Americans Are Now Acting a Whole Lot Like They Did in the 1960s

Impact

The news: Polling from the Pew Research Center indicates that President Barack Obama's ambitious mission to reduce American military presence abroad could have substantial support.

Obama's latest agenda for the country's foreign policy, issued Wednesday at West Point, has been described as "one of the most dovish foreign policy speeches by a sitting U.S. president since Eisenhower." In the address, Obama argued that the U.S. should not and cannot use military force except when 100% necessary to defend "core interests" or to "protect our people, our homeland and our way of life."

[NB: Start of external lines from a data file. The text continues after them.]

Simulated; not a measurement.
{"formula": "Y2Ir4GaSi3", "space_group": "P-4m2", "property": "electric field gradients and quadrupole couplings", "method": {"name": "r²SCAN", "program": "our DFT code", "known_error": "In our tests on 74 crystals, 83 quadrupole couplings of various elements lay typically 10% from the measured ones, and within 25% four times in five, though small ones can be far off."}, "notes": ["The gradients are for atoms at rest. Vzz is the tensor's principal value of largest size. A coupling is the size of eQVzz/h, for the isotope's tabulated quadrupole moment Q (Stone, IAEA, INDC(NDS)-0833, 2021). A site's number counts its element's sites in the structure's order. The gradients are calculated with harder PAW data than usual, which can change the gradients at elements other than Ir by about a tenth.", "Spin–orbit coupling is left out, which can move the gradients at and beside Ir. In our tests it moved some heavy elements' by next to nothing, and Bi's in Bi₂Se₃ by over half."], "caution": "Some of these results are doubtful; see the notes after them.", "values": {"sites": {"Y": {"Vzz_1e21_V_per_m2": 4.25, "asymmetry": 0.01}, "Ga": {"Vzz_1e21_V_per_m2": -2.31, "asymmetry": 0.0, "isotope": "69Ga", "quadrupole_coupling_size_MHz": 9.54, "highest_NQR_line_MHz": 4.77}, "Si1": {"Vzz_1e21_V_per_m2": -0.92, "asymmetry": 0.0}, "Si2": {"Vzz_1e21_V_per_m2": -2.38, "asymmetry": 0.06}}}, "structure": {"cell": {"a": 4.115, "c": 9.936}, "sites": [["Y", "2g", 0, 0.5, 0.2513], ["Ir", "1a", 0, 0, 0], ["Ir", "1b", 0.5, 0.5, 0], ["Ir", "2g", 0, 0.5, 0.6365], ["Ga", "1c", 0.5, 0.5, 0.5], ["Si", "1d", 0, 0, 0.5], ["Si", "2g", 0, 0.5, 0.8717]], "relaxed_in": "r²SCAN", "starting_structure": "a calculated one from the Alexandria database"}, "ground_state": {"method": "r²SCAN", "program": "our DFT code", "energy_above_hull_meV_per_atom": 9, "magnetic_order": "none"}, "notes_on_the_results": {"notes": ["By Löwdin's projections, Ir1's d orbitals hold 8.11 electrons, and dxy + dx²−y² − (dxz + dyz)/2 − dz² is −0.22, with z along the axis of Vzz; Ir2's d orbitals hold 8.11 electrons, and dxy + dx²−y² − (dxz + dyz)/2 − dz² is −0.20, with z along the axis of Vzz; Ir3's d orbitals hold 8.18 electrons, and dxy + dx²−y² − (dxz + dyz)/2 − dz² is −0.05, with z along the axis of Vzz. These counts move charge from anions to cations, so they compare only between sites with like neighbours, and to about 0.03 electron. A positive imbalance makes Vzz more positive, but uneven p orbitals, which aren't counted, often outweigh it.", "The gradient at Ir1, Ir2 and Ir3 is less sure than the known error says. In our repeats of gradients over 0.3 × 10²¹ V/m² that passed our other checks, our DFT code's and VASP's sizes differed by over a quarter at 17 of 48 sites of Ni and 12 of 44 of Ir, against 4% of all others.", "At Y, Ga, Si1 and Si2, a coarser mesh of k-points may change the gradient by up to a quarter, or by 0.04 × 10²¹ V/m² where it is small."]}, "run_times": {"this_property": ["Our DFT code, r²SCAN single point with electric field gradients, 2 runs (10 atoms, 800 eV cutoff): 49 s (1,152 k-points) and 82 s (2,352 k-points) on 16 vCPUs (AMD EPYC).", "Our DFT code, r²SCAN single point (10 atoms, 576 k-points): 36 s on 4 vCPUs (AMD EPYC).", "Together these used 37 vCPU-minutes."]}}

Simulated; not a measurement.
{"formula": "Fr5AgBi2", "space_group": "R-3m", "property": "electric field gradients and quadrupole couplings", "method": {"name": "r²SCAN+rVV10", "program": "dft", "known_error": "In our tests on 74 crystals, 83 quadrupole couplings of various elements lay typically 10% from the measured ones, and within 25% four times in five, though small ones can be far off."}, "notes": ["The gradients are for atoms at rest. Vzz is the tensor's principal value of largest size. A coupling is the size of eQVzz/h, for the isotope's tabulated quadrupole moment Q (Stone, IAEA, INDC(NDS)-0833, 2021, and for Bi arXiv:2503.19488). A site's number counts its element's sites in the structure's order. The gradients are calculated with harder PAW data than usual, which can change the gradients at elements other than Bi by about a tenth.", "Spin–orbit coupling is left out, which can move the gradients at and beside Bi. In our tests it moved some heavy elements' by next to nothing, and Bi's in Bi₂Se₃ by over half.", "The remaining notes are on the crystal's structure and ground state.", "Nearly all the compounds of Fr from which the hull is built are copies of like elements' compounds, so a missing competing phase is likelier than usual.", "The ground state's two gaps alone don't show whether spin–orbit coupling has inverted the bands.", "With spin–orbit coupling a gap in r²SCAN+rVV10 is usually too narrow, unless the bands are inverted, so it needn't be nearer the real one than the gap without."], "caution": "The crystal's structure or ground state is in some doubt; see the notes after the results.", "values": {"sites": {"Fr1": {"Vzz_1e21_V_per_m2": 2.38, "asymmetry": 0.0}, "Fr2": {"Vzz_1e21_V_per_m2": 17.2, "asymmetry": 0.0}, "Fr3": {"Vzz_1e21_V_per_m2": 10.6, "asymmetry": 0.0}, "Ag": {"Vzz_1e21_V_per_m2": -18.8, "asymmetry": 0.0}, "Bi": {"Vzz_1e21_V_per_m2": 18.6, "asymmetry": 0.0, "Vzz_axis": "along c (towards a neighbouring Ag)", "isotope": "209Bi", "quadrupole_coupling_size_MHz": 189, "highest_NQR_line_MHz": 31.6}}}, "structure": {"cell": {"a": 6.622, "c": 30.946}, "sites": [["Fr", "3a", 0, 0, 0], ["Fr", "6c", 0, 0, 0.1379], ["Fr", "6c", 0, 0, 0.2827], ["Ag", "3b", 0, 0, 0.5], ["Bi", "6c", 0, 0, 0.4111]], "relaxed_in": "r²SCAN+rVV10", "starting_structure": "a guess, made by putting other elements into another crystal's structure, with its cell estimated from like compounds, by learned potentials and a fit to DFT's volumes"}, "ground_state": {"method": "r²SCAN+rVV10", "program": "dft", "energy_above_hull_meV_per_atom": 0, "magnetic_order": "none"}, "notes_on_the_results": {"notes": ["By Löwdin's projections, Bi's p orbital along the axis of Vzz holds 1.41 electrons, and the two across it 1.59 each on average. These counts move charge from anions to cations, so they compare only between sites with like neighbours, and to about 0.03 electron. In our tests an imbalance of under 0.2 electron followed the gradient poorly.", "The remaining notes are on the crystal's structure and ground state.", "In r²SCAN+rVV10, a gap as narrow as this crystal's is often half the real one, or less."]}, "run_times": {"this_property": ["r²SCAN+rVV10 single point with electric field gradients (8 atoms, 108 k-points, 800 eV cutoff): 88 s on 4 vCPUs (Intel Xeon).", "r²SCAN+rVV10 single point (8 atoms, 108 k-points): 56 s on 4 vCPUs (Intel Xeon).", "Together these used 9.6 vCPU-minutes."]}}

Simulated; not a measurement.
{"formula": "SrMg6In4", "space_group": "P-6m2", "property": "electric field gradients and quadrupole couplings", "method": {"name": "r²SCAN", "program": "dft", "known_error": "In our tests on 74 crystals, 83 quadrupole couplings of various elements lay typically 10% from the measured ones, and within 25% four times in five, though small ones can be far off."}, "notes": ["Spin–orbit coupling is left out, which can move the gradients at and beside In. In our tests it moved some heavy elements' by next to nothing, and Bi's in Bi₂Se₃ by over half."], "caution": "Some of these results are doubtful; see the notes after them.", "structure": {"cell": {"a": 8.325, "c": 4.645}, "sites": [["Sr", "1a", 0, 0, 0], ["Mg", "3j", 0.5336, 0.4664, 0], ["Mg", "3k", 0.2073, 0.7927, 0.5], ["In", "1c", "1/3", "2/3", 0], ["In", "3k", 0.8004, 0.1996, 0.5]], "relaxed_in": "r²SCAN", "starting_structure": "a calculated one from the Alexandria database"}, "values": {"sites": null}, "ground_state": {"method": "r²SCAN", "program": "dft", "energy_above_hull_meV_per_atom": 17, "magnetic_order": "none"}, "notes_on_the_results": {"notes": ["The gradients are for atoms at rest. Vzz is the tensor's principal value of largest size, in 10²¹ V/m², and η its asymmetry. C_Q is the size of eQVzz/h, for ¹¹⁵In, which has spin 9/2 and Q = +772 mb (Stone, IAEA, INDC(NDS)-0833, 2021). A site's number counts its element's sites in the structure's order. None is given as a value, since a gradient at In didn't settle.", "The gradient at In1 didn't settle, since its Vzz of about −2.36 changes by 0.83 on a coarser mesh of k-points.", "At In2, Vzz = +8.27 at right angles to c and η = 0.10, so ¹¹⁵In has C_Q = 154 MHz and its highest NQR line at 25.7 MHz.", "By Löwdin's projections, In2's p orbital along the axis of Vzz holds 0.84 electrons, and the two across it 1.13 each on average. These counts move charge from anions to cations, so they compare only between sites with like neighbours, and to about 0.03 electron. In our tests such counts followed large changes of a gradient, but not always those of about 10%.", "Vzz at other sites: Sr −1.48, Mg1 +0.37, Mg2 −0.31.", "At another element's site that isn't called unsure, a coarser mesh of k-points may change the gradient by up to a quarter, or by 0.04 × 10²¹ V/m² where it is small."]}, "run_times": {"this_property": ["r²SCAN single point with electric field gradients (11 atoms, 896 k-points): 13 s on 16 vCPUs (AMD EPYC).", "r²SCAN single point with electric field gradients (11 atoms, 396 k-points): 25 s on 4 vCPUs (AMD EPYC).", "r²SCAN single point (11 atoms, 396 k-points): 35 s on 4 vCPUs (AMD EPYC).", "Together these used 7.5 vCPU-minutes."]}}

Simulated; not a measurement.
{"formula": "Na2CeYO4", "space_group": "P2/m", "property": "band gap", "method": {"name": "HSE06, without phonons or spin–orbit coupling", "program": "dft", "known_error": "We have no test on such magnets, and in our tests on 44 magnetic insulators of 3d metals HSE06 missed the measured gap by 0.7 eV on average."}, "notes": ["Whether the gap is direct is judged in the zone of the magnetic cell, which is twice as large as the crystal's primitive cell and folds its bands.", "The remaining notes are on the crystal's structure and ground state.", "r²SCAN+U can choose the wrong magnetic order, or give one to a crystal that really has none."], "structure": {"cell": {"a": 5.885, "b": 3.497, "c": 6.082, "beta": 110.22}, "sites": [["Na", "1a", 0, 0, 0], ["Na", "1f", 0, 0.5, 0.5], ["Ce", "1e", 0.5, 0.5, 0], ["Y", "1g", 0.5, 0, 0.5], ["O", "2m", 0.2825, 0, 0.7485], ["O", "2n", 0.2856, 0.5, 0.2712]], "relaxed_in": "r²SCAN+U (U = 1 eV on Ce)", "starting_structure": "a calculated one from the Alexandria database"}, "values": {"band_gap_eV": 2.93, "gap_type": "direct", "least_direct_gap_eV": 2.93, "sizes_of_the_largest_moments_within_atomic_spheres_μB": {"Ce": 0.92}}, "ground_state": {"method": "r²SCAN+U", "program": "dft", "energy_above_hull_meV_per_atom": 37, "band_gap_eV": 1.6, "magnetic_order": "antiferromagnetic"}, "run_times": {"this_property": ["HSE06 single point with band energies (16 atoms, 36 k-points, bands at 4 k-points, spin-polarised): 4.6 min on 16 vCPUs (Intel Xeon)."]}}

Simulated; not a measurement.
{"formula": "Ta4MnNi", "space_group": "I422", "property": "Bader charges", "method": {"name": "r²SCAN, with Bader's analysis of the density", "program": "our DFT code", "known_error": "In our tests on over 100 crystals, our DFT code's and VASP's mean charges of an element differed by 0.01 e in the median, and by about 0.3 e at most, in perchlorates, where our DFT code's match a calculation with all the electrons."}, "notes": ["A Bader charge is not an oxidation state: in a salt it's usually smaller, and in an alloy it also counts how the atoms share the space.", "Our own script averages the atoms' charges, and gives any maximum of the density on a bond between two like atoms of a non-metal or metalloid to those atoms.", "Electrons between the atoms, as in an electride, count as an atom's unless the density has a maximum there.", "The values leave out spin–orbit coupling.", "The remaining notes are on the crystal's structure and ground state.", "r²SCAN can give a metal moments that are too large, or that the real one lacks, and can choose the wrong order."], "values": {"mean_charges_e": {"Ta": 0.57, "Mn": -0.84, "Ni": -1.44}, "mean_basin_volumes_Å3": {"Ta": 16.5, "Mn": 14.1, "Ni": 14.8}}, "structure": {"cell": {"a": 6.201, "c": 4.936}, "sites": [["Ta", "8j", 0.1603, 0.6603, 0.25], ["Mn", "2a", 0, 0, 0], ["Ni", "2b", 0, 0, 0.5]], "relaxed_in": "r²SCAN", "starting_structure": "a guess, made by putting other elements into another crystal's structure, and relaxing or resizing it with learned potentials"}, "ground_state": {"method": "r²SCAN", "program": "our DFT code", "energy_above_hull_meV_per_atom": 83, "magnetic_order": "ferromagnetic"}, "run_times": {"this_property": ["Our DFT code, r²SCAN single point with Bader charges (6 atoms, 10×10×10 k-mesh, spin-polarised): 1.9 min on 4 vCPUs (Intel Xeon)."]}}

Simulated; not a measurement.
{"formula": "Tm2Pd2In", "space_group": "P4/mbm", "property": "vacancy", "of": {"defect": "Pd vacancy", "charge": 0}, "method": {"name": "r²SCAN supercell, relaxed in a fixed cell", "program": "our DFT code", "known_error": "In 25 pure metals the vacancy's energy was 0.3 eV from the measured one on average and up to 1.1 eV off; no alloy or metallic compound was checked, and of magnetic compounds only two oxides, whose O vacancies were 0.3 and 0.9 eV too high."}, "notes": ["It is in a supercell of 60 atoms that repeats every 10.8 Å.", "The 4f electrons of Tm are held in the core, so their moments are left out, and their number can't change beside a vacancy.", "In the compound the chemical potential of Pd is at most its element's, and wherever it is lower, the vacancy costs less by as much.", "The remaining notes are on the crystal's structure and ground state.", "Tm is calculated as trivalent, with its 4f electrons held in the core, so their moment and levels are left out. Its PAW file is pslibrary's, regenerated with an added f projector that was set by agreement with VASP."], "caution": "The crystal's structure or ground state is in some doubt; see the notes after the results.", "structure": {"cell": {"a": 7.638, "c": 3.597}, "sites": [["Tm", "4g", 0.1727, 0.6727, 0], ["Pd", "4h", 0.3715, 0.8715, 0.5], ["In", "2b", 0, 0, 0.5]], "relaxed_in": "r²SCAN", "starting_structure": "a calculated one from the Materials Project"}, "values": {"formation_energy_with_its_atom_put_in_its_element_eV": 1.79, "the_same_with_no_atom_moved_eV": 1.86, "element_as": "fcc Pd (space group Fm-3m, ferromagnetic in r²SCAN, unlike the real metal; the moments lower that metal by about 10 meV per Pd atom)", "change_of_net_moment_without_4f_moments_muB": 0.0}, "ground_state": {"method": "r²SCAN", "program": "our DFT code", "energy_above_hull_meV_per_atom": 0, "magnetic_order_without_4f_moments": "none"}, "notes_on_the_results": {"notes": ["Relaxing moves the nearest atoms: 1 Pd by 0.15 Å inwards; 6 Tm by 0.01 Å inwards on average; 2 In by 0.03 Å outwards.", "A learned potential (PET-OMat) gave DFT its first guess, and found no other low minimum by pushing the atoms around this vacancy.", "The remaining notes are on the crystal's structure and ground state.", "Learned potentials relaxed some other structures of this formula and put them higher, and DFT didn't calculate them, so one may still be lower."]}, "run_times": {"this_property": ["The learned potential PET-OMat, relaxations of a supercell with a vacancy (59 atoms, 1 defect position): 26 s on 16 vCPUs (Intel Xeon).", "Our DFT code, r²SCAN relaxation in a fixed cell, 2 runs (16 k-points): 43 s (60 atoms, 3 steps) and 44 s (59 atoms, 4 steps) on 16 vCPUs (AMD EPYC).", "Our DFT code, r²SCAN single point, 4 runs (59 atoms): from 34 s (16 k-points) to 3.4 min (147 k-points) on 16 vCPUs (AMD EPYC), summing to 6.1 min.", "Our DFT code, r²SCAN single point, 2 runs (10 atoms): 11 s (96 k-points) and 33 s (882 k-points) on 4 vCPUs (AMD EPYC).", "Together these used 2.2 vCPU-hours.", "Its runs, timed or not, include those on the perfect crystal, but not any shared ones behind its element's energy."]}}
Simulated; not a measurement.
{"formula": "Cs2GaF5", "space_group": "P4/mmm", "property": "Bader charges", "method": {"name": "r²SCAN, with Bader's analysis of the density", "program": "our DFT code", "known_error": "In our tests on over 100 crystals, our DFT code's and VASP's mean charges of an element differed by 0.01 e in the median, and by about 0.3 e at most, in perchlorates, where our DFT code's match a calculation with all the electrons."}, "notes": ["A Bader charge is not an oxidation state: in a salt it's usually smaller, and in an alloy it also counts how the atoms share the space.", "Our own script averages the atoms' charges, and gives any maximum of the density on a bond between two like atoms of a non-metal or metalloid to those atoms.", "The remaining notes are on the crystal's structure and ground state.", "The gap of a halide in r²SCAN is typically 25 to 35% too narrow, by our tests."], "structure": {"cell": {"a": 6.572, "c": 3.991}, "sites": [["Cs", "2e", 0, 0.5, 0.5], ["Ga", "1a", 0, 0, 0], ["F", "1b", 0, 0, 0.5], ["F", "4j", 0.2012, 0.2012, 0]], "relaxed_in": "r²SCAN", "starting_structure": "a calculated one, made by putting other elements into a structure from the Materials Project or the Crystallography Open Database and relaxing it with the learned potential PET-OMat"}, "values": {"mean_charges_e": {"Cs": 0.93, "Ga": 2.18, "F": -0.81}, "mean_basin_volumes_Å3": {"Cs": 34.2, "Ga": 6.5, "F": 15.2}}, "ground_state": {"method": "r²SCAN", "program": "our DFT code", "energy_above_hull_meV_per_atom": 0, "magnetic_order": "none"}, "notes_on_the_results": {"notes": ["The basins leave out 12% of the cell, where the density is under 0.001 electrons per bohr³."]}, "run_times": {"this_property": ["Our DFT code, r²SCAN single point with Bader charges (8 atoms, 216 k-points): 12 s on 4 vCPUs (Intel Xeon)."]}}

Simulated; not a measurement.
{"formula": "CsTlIn2Br8", "space_group": "I-4", "property": "refractive index and optical absorption", "method": {"name": "r²SCAN+rVV10 by independent particles, moved to HSE06's gap, without excitons, local fields, phonons or spin–orbit coupling", "program": "dft", "known_error": "In our tests on 54 crystals with direct gaps over 1.2 eV, it missed the refractive index measured below the gap by 3% on average, while Abbe numbers were about a quarter too high, and absorption near the edge was often only half the measured."}, "notes": ["If p, d or f levels of Tl form a band edge, spin–orbit coupling mixes them, which can brighten a weak or forbidden transition, though not one that parity forbids.", "The onsets share the error of HSE06's gap. In our tests on ten halides of Tl or Pb, HSE06 without spin–orbit coupling missed the measured gap by 0.3 eV on average, either way.", "In our tests on five halides of Tl or Pb, HSE06's gap with the coupling was 0.4 to 1.0 eV narrower than the measured one.", "Coordinates of k are in the reciprocal axes of the conventional cell.", "The remaining notes are on the crystal's structure and ground state.", "Without spin–orbit coupling, the gap in r²SCAN+rVV10 of a halide of Tl or Pb is typically about 10% too narrow.", "With spin–orbit coupling a gap in r²SCAN+rVV10 is usually too narrow, so it needn't be nearer the real one than the gap without."], "caution": "Some of these results are doubtful; see the notes after them.", "values": {"refractive_index_at_long_wavelengths": 1.86, "electronic_permittivity": 3.45, "refractive_index_at_589_nm": 1.91, "refractive_index_at_589_nm_by_polarisation": {"across c": 1.92, "along c": 1.91}, "birefringence_at_long_wavelengths": 0.007, "birefringence_at_589_nm": 0.007, "abbe_number": 21, "onset_of_direct_absorption_at_1_per_μm_eV": 4.17, "onset_above_band_gap_eV": 0.09, "onset_of_direct_absorption_at_10_per_μm_eV": 4.26, "direct_absorption_at_589_nm_per_μm": 0, "efficiency_of_an_ideal_solar_cell_0.5_μm_thick_by_direct_absorption_percent": 0.0}, "structure": {"cell": {"a": 7.359, "c": 16.491}, "sites": [["Cs", "2a", 0, 0, 0], ["Tl", "2c", 0, 0.5, 0.25], ["In", "2b", 0, 0, 0.5], ["In", "2d", 0, 0.5, 0.75], ["Br", "8g", 0.1455, 0.2408, 0.4118], ["Br", "8g", 0.1637, 0.7403, 0.8315]], "relaxed_in": "r²SCAN+rVV10", "starting_structure": "a calculated one from the Alexandria database"}, "ground_state": {"method": "r²SCAN+rVV10", "program": "dft", "energy_above_hull_meV_per_atom": 43, "magnetic_order": "none"}, "notes_on_the_results": {"notes": ["Every transition is moved up by 0.66 eV, which makes the least direct gap 4.17 eV, as in HSE06. The band gap in HSE06 is 4.08 eV, and without phonons nothing is absorbed between the two.", "The transition across r²SCAN+rVV10's least direct gap, at a point near k = (0.25, 0.36, 1), is weak: its Kane energy 2|p|²/m is 0.49 eV, as a mean over polarisations (0.29 across c and 0.90 along c). The first transition at that point whose mean Kane energy is 1 eV or more lies 0.88 eV higher. But absorption is strong just above that gap, so the transition across the least direct gap doesn't describe the edge.", "Up to 11 eV, the mean ε₂, smoothed by 0.1 eV, has peaks of 2.1 at 5.1 eV, 4.9 at 6.6 eV and 4.5 at 8.5 eV.", "Spin–orbit coupling, which is left out, narrows the least direct gap by 0.19 eV, and may move the onsets by as much."]}, "run_times": {"this_property": ["HSE06 single point with band energies (12 atoms, 16 k-points, bands at 4 k-points): 33 s on 16 vCPUs (Intel Xeon).", "r²SCAN+rVV10 single point with independent-particle optics (12 atoms, 36 k-points, 18-point k-mesh for the optics, 128 bands, k·p interpolation between the k-points): 57 s on 4 vCPUs (Intel Xeon).", "r²SCAN+rVV10 single point with independent-particle optics (12 atoms, 36 k-points, 1 k-point for the optics, 35 empty bands): 37 s on 4 vCPUs (AMD EPYC).", "Together these used 15 vCPU-minutes."]}}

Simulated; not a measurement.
{"formula": "C14H12ClN3OS", "space_group": "P-1", "property": "band gap", "method": {"name": "HSE06, without phonons or spin–orbit coupling, but for the values that name the coupling", "program": "dft", "known_error": ""}, "notes": ["HSE06's band edges were sought on its k-mesh, at points where the ground state's bands lie at or near their edges, and where its own levels pointed to a narrower gap. So a place that symmetry doesn't fix is usually taken from those bands, and is only rough.", "Coordinates of k are in the reciprocal axes of the conventional cell."], "values": {"band_gap_eV": 3.34, "gap_type": "indirect", "valence_top_at": "Γ", "conduction_bottom_at": "near k = (0.26, −0.32, 0.58)", "least_direct_gap_eV": 3.39, "least_direct_gap_at": "near k = (0.26, −0.32, 0.58)", "band_gap_with_spin_orbit_eV": 3.34}, "structure": {"cell": {"a": 8.138, "b": 8.899, "c": 9.889, "alpha": 80.49, "beta": 65.38, "gamma": 85.59}, "sites": [["C", "2i", 0, 0.3399, 0.176], ["C", "2i", 0.0053, 0.7116, 0.9465], ["C", "2i", 0.0951, 0.7426, 0.6821], ["C", "2i", 0.1015, 0.8419, 0.9256], ["C", "2i", 0.1393, 0.7568, 0.4134], ["C", "2i", 0.1879, 0.92, 0.7809], ["C", "2i", 0.2727, 0.9988, 0.2473], ["C", "2i", 0.2851, 0.0653, 0.7531], ["C", "2i", 0.3036, 0.1981, 0.3914], ["C", "2i", 0.3458, 0.1434, 0.2562], ["C", "2i", 0.3729, 0.3351, 0.3928], ["C", "2i", 0.461, 0.2271, 0.1213], ["C", "2i", 0.4651, 0.638, 0.8785], ["C", "2i", 0.4885, 0.4153, 0.2573], ["H", "2i", 0.0662, 0.3496, 0.9416], ["H", "2i", 0.0337, 0.5841, 0.5814], ["H", "2i", 0.0766, 0.4391, 0.164], ["H", "2i", 0.1126, 0.8816, 0.0192], ["H", "2i", 0.1971, 0.1618, 0.7418], ["H", "2i", 0.2122, 0.1375, 0.4978], ["H", "2i", 0.2338, 0.9254, 0.4716], ["H", "2i", 0.3184, 0.075, 0.8473], ["H", "2i", 0.3369, 0.3794, 0.4972], ["H", "2i", 0.3715, 0.5758, 0.9827], ["H", "2i", 0.4075, 0.0732, 0.6488], ["H", "2i", 0.497, 0.1834, 0.0166], ["O", "2i", 0.2677, 0.9734, 0.1321], ["N", "2i", 0.094, 0.6879, 0.5575], ["N", "2i", 0.1852, 0.8696, 0.661], ["N", "2i", 0.2148, 0.8973, 0.3813], ["S", "2i", 0.0961, 0.6675, 0.2955], ["Cl", "2i", 0.4243, 0.413, 0.7421]], "relaxed_in": "r²SCAN+rVV10", "starting_structure": "a measured one from the Crystallography Open Database"}, "ground_state": {"method": "r²SCAN+rVV10", "program": "dft", "energy_above_hull_meV_per_atom": 232, "band_gap_eV": 2.47, "magnetic_order": "none"}, "notes_on_the_results": {"notes": ["Spin–orbit coupling doesn't change the gap in r²SCAN on this structure, and so is taken not to change HSE06's."]}, "run_times": {"this_property": ["HSE06 single point with band energies (64 atoms, 18 k-points, bands at 8 k-points): 63 s on 32 vCPUs (Intel Xeon).", "r²SCAN single point, 2 runs (64 atoms): 9 s (18 k-points) and 38 s (72 k-points) on 16 vCPUs (Intel Xeon).", "r²SCAN single point with band energies, 3 runs (64 atoms, 18 k-points): from 32 s (bands at 45 k-points) to 44 s (bands at 97 k-points) on 16 vCPUs (Intel Xeon), summing to 2.0 min.", "r²SCAN+SOC single point with band energies (64 atoms, 18 k-points, with a search for the band edges over many further k-points): 38 s on 16 vCPUs (Intel Xeon).", "Together these used 88 vCPU-minutes.", "Of these, the runs added for a study of the band edges with spin–orbit coupling (methods run: r²SCAN, r²SCAN+SOC) used 54 vCPU-minutes.", "A calculation may also rest on runs that weren't added for it."]}}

Obama announced his administration would pursue new policies such as bolstering Syria's neighbors' capacity to host refugees and contain the conflict, shifting the battle against terrorism to regional allies, addressing future threats from China, Russia and Syria with international institutions and accepting that American military power is insufficient to resolve complex conflicts like Nigeria's fight against Boko Haram.

And as Pew polls indicate, this is exactly the shift the public wants in our foreign policy.

The polls: Increasingly, Americans think we should "mind our own business" internationally. And the vast majority believe that the U.S. needs to pay more attention to domestic issues than international ones.

To put this in context, the number of Americans who think we need to mind our own business is higher than it was at the conclusion of the Vietnam War.

What's more, these attitudes aren't incredibly different among partisan lines. From Pew:

"Views on global engagement do not vary much across party lines. Majorities or pluralities of Republicans (52%), Democrats (46%) and independents (55%) think the U.S. does too much to try to help solve world problems, and agree that the U.S. should mind its own business internationally (53%, 46% and 55%, respectively). And close to 8 in 10 among each group agree that the U.S. should concentrate more on our own national problems, rather than thinking so much in international terms (82% of Republicans, 76% of Democrats and 79% of independents)."

Despite this, the public wants the U.S. to remain the sole international military superpower.

But Pew says that an increased tendency toward skepticism about our role abroad hasn't seriously eroded the public's perception that America is still No. 1 when it comes to shooting people and breaking things.

The public also seems to understand that the past decade of military aggression abroad has seriously eroded respect for American power, perhaps tempering enthusiasm for more misadventures in foreign countries.

Pew also found that while there was widespread public support for anti-Russian sanctions on the Ukrainian issue, 62% of the public opposed sending arms or military supplies to the Ukrainian government. 

On Syria, a CBS News/New York Times poll in September found that 68% of those surveyed did not think the U.S. had an obligation to intervene and end the ongoing civil war.

Why you should care: America won't be taking a real backseat in international affairs anytime soon, but Obama has essentially announced that we'll be ceding the wheel to our international allies much more in the future. This might disappoint hawkish members of Congress who want to see American muscle flexed on the world stage, but our new, tempered approach to international affairs falls in line with how the public actually wants the U.S. government to act abroad.

And that's a good thing, unless you want another Iraq, Afghanistan or Vietnam. In which case, we hear John McCain is hiring interns.